Southeast Asian countries that play host to Burmese refugees have an interest in encouraging the military government to improve its human rights situation, he said.

In March, Quintana submitted a report to the UN Human Rights Council stating that Burma’s government exercised a  pattern of “gross and systematic” human rights abuses that indicate they have become state policy. The report led to calls to create a UN commission of Inquiry (CoI) to investigate alleged war crimes and human rights violations in Burma.

So far, several international governments have come out in support of a CoI, including the United States, the United Kingdom, France and Australia. So far, no country in the Association of Southeast Asian Nations (Asean) has spoken in favour of a CoI.

Aung Myo Min, the director of the Human Rights Education Institute of Burma (HREIB) based in Thailand, told Mizzima, ‘The situation of refugees is no longer solely a matter of internal affairs, but an international one that concerns the entire region.’
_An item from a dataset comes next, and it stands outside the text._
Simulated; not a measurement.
{"formula": "Ca3MnSc3Se8", "space_group": "R-3m", "property": "relaxed structure and formation energy", "method": {"name": "r²SCAN", "program": "dft", "known_error": "On magnetic metals in our tests, it missed measured formation enthalpies by 0.08 eV per atom and volumes by 2% on average. Its competing phases and elements may have used any of our builds. Put on one zero, their energies agreed within 0.13 meV per atom in nine of ten, but about one magnetic run in fifty ended in another state."}, "notes": ["A learned potential took the relaxation's first steps, and DFT finished it. No distortion of lower symmetry was looked for, except any that an order of spins or orbitals brings, so the crystal may be unstable against one.", "The hull is built from a list of measured and predicted phases of these elements, in the same method. Most of those were relaxed by a learned potential and then loosely by DFT, which in a few left the potential's cell as it was.", "In our tests the cohesive energies of 22 transition metals missed by 0.4 eV per atom on average, and a compound carries its elements' errors in proportion.", "The states at the Fermi level are averaged over about 0.1 eV.", "A label such as Se1 counts that element's sites, in the structure's order.", "Our list of phases has no other structure of this formula, so none was compared.", "Without a U, r²SCAN can turn an insulating sulfide or selenide with moments into a metal, as r²SCAN did GaV₄S₈ in our tests, though most such metals had no gap in HSE06 either.", "r²SCAN can give a metal moments that are too large, or that the real one lacks, and can choose the wrong order."], "caution": "Some of these results are doubtful; see the notes after them.", "structure": {"cell": {"a": 7.885, "c": 20.011}, "sites": [["Ca", "9d", 0.5, 0, 0.5], ["Mn", "3a", 0, 0, 0], ["Sc", "9e", 0.5, 0, 0], ["Se", "6c", 0, 0, 0.2563], ["Se", "18h", 0.1651, 0.8349, 0.5908]], "relaxed_in": "r²SCAN", "before_relaxation": {"source": "a calculated one from the Alexandria database", "space_group": "R-3m", "cell": {"a": 7.907, "c": 20.113}, "sites": [["Ca", "9d", 0.5, 0, 0.5], ["Mn", "3a", 0, 0, 0], ["Sc", "9e", 0.5, 0, 0], ["Se", "6c", 0, 0, 0.2563], ["Se", "18h", 0.1654, 0.8346, 0.5911]]}}, "values": {"formation_energy_eV_per_atom": -1.918, "energy_above_hull_meV_per_atom": 60, "cohesive_energy_eV_per_atom": 4.7, "band_gap_eV": 0.0, "states_at_fermi_level_per_eV_per_atom": 0.24, "unenhanced_sommerfeld_coefficient_mJ_per_K2_per_mol_of_atoms": 0.57, "density_g_per_cm3": 4.35, "volume_Å3_per_atom": 23.94, "magnetic_order": "antiferromagnetic", "kind_of_order_is_decided_in_this_method": false, "net_moment_μB_per_formula_unit": 0.0, "dimensions_of_bonding": 3, "is_polar": false, "nearest_neighbours_Å": {"Sc–Se": 2.73, "Mn–Se": 2.75, "Ca–Se": 2.9}, "neighbours": {"Ca": "6 Se (2 at 2.90 and 4 at 2.92 Å) [CaSe₆ octahedron, angles 85 to 95°]", "Mn": "6 Se at 2.75 Å [MnSe₆ octahedron]", "Sc": "6 Se (4 at 2.73 and 2 at 2.75 Å) [ScSe₆ octahedron]", "Se1": "3 Sc at 2.75 Å and 3 Ca at 2.90 Å", "Se2": "2 Sc at 2.73 Å, 1 Mn at 2.75 Å and 2 Ca at 2.92 Å"}, "shortest_distances_of_other_pairs_Å": {"Ca–Ca": 3.94, "Mn–Sc": 3.94, "Sc–Sc": 3.94}, "lowest_mixture_of_other_formulas": [{"formula": "CaSe", "space_group": "Fm-3m", "share_of_atoms": 0.4, "formation_energy_eV_per_atom": -2.324, "structure_is_from": "the Materials Project"}, {"formula": "Sc2Se3", "space_group": "Fddd", "share_of_atoms": 0.333, "formation_energy_eV_per_atom": -1.97, "structure_is_from": "the Materials Project"}, {"formula": "MnSc2Se4", "space_group": "Fd-3m", "share_of_atoms": 0.233, "formation_energy_eV_per_atom": -1.679, "structure_is_from": "the Materials Project"}, {"formula": "Mn", "share_of_atoms": 0.033}], "energy_above_that_mixture_meV_per_atom": 60}, "notes_on_the_results": {"notes": ["Through its 6 Se, Ca shares edges with 4 Ca, 2 Mn and 4 Sc, and corners with 6 Sc. Through its 6 Se, Mn shares edges with 6 Ca and 6 Sc. Through its 6 Se, Sc shares edges with 4 Ca, 2 Mn and 4 Sc, and corners with 6 Ca.", "The formation energy is relative to fcc Ca, antiferromagnetic δ-Mn (lower in r²SCAN than its usual form), hcp Sc (ferromagnetic in r²SCAN, unlike the real metal; the moments lower that metal by about 40 meV per Sc atom) and trigonal Se.", "The magnetic order is undecided, since the lowest states are too close to rank with confidence.", "Its Fermi level lies about 0.5 eV above a gap of about 0.5 eV, with 2 electrons between them for every 30 atoms."]}, "run_times": {"relaxation_and_ground_state": ["The learned potential PET-OMat, first guess at the structure, which DFT may not use (15 atoms): 9 s on 4 vCPUs (AMD EPYC).", "r²SCAN single point, 2 runs (15 atoms, spin-polarised): 23 s (3×3×3 k-mesh) and 49 s (4×4×4 k-mesh, light settings) on 4 vCPUs (Intel Xeon).", "r²SCAN single point, 13 runs (spin-polarised): from 13 s (15 atoms, 128 k-points, light settings) to 74 s (30 atoms, 200 k-points) on 16 vCPUs, summing to 6.0 min.", "r²SCAN relaxation (15 atoms, 5×5×5 k-mesh, spin-polarised, 5 steps): 26 s on 16 vCPUs (Intel Xeon).", "r²SCAN single point with band energies (30 atoms, 200 k-points, bands at 56 k-points, spin-polarised): 2.2 min on 16 vCPUs (Intel Xeon).", "Together these used 2.4 vCPU-hours."]}}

He said Asean countries should support a CoI because it is in their interests ‘to have a peaceful and healthy Asean region’, and a CoI is ‘a way to solve the root cause of the refugee influx.’

Thailand had suffered the greatest burden of Burmese refugees, but  there is also a growing number of Burmese who are seeking refuge in Malaysia and Indonesia, he said.

Aung Myo Min said Asean’s recent initiative in the Thailand-Cambodia border dispute, sets a good example.

‘They [Asean] should take a more active role in approaching the problem of refugees which reflects the situation of human rights abuses in Burma,’ he said.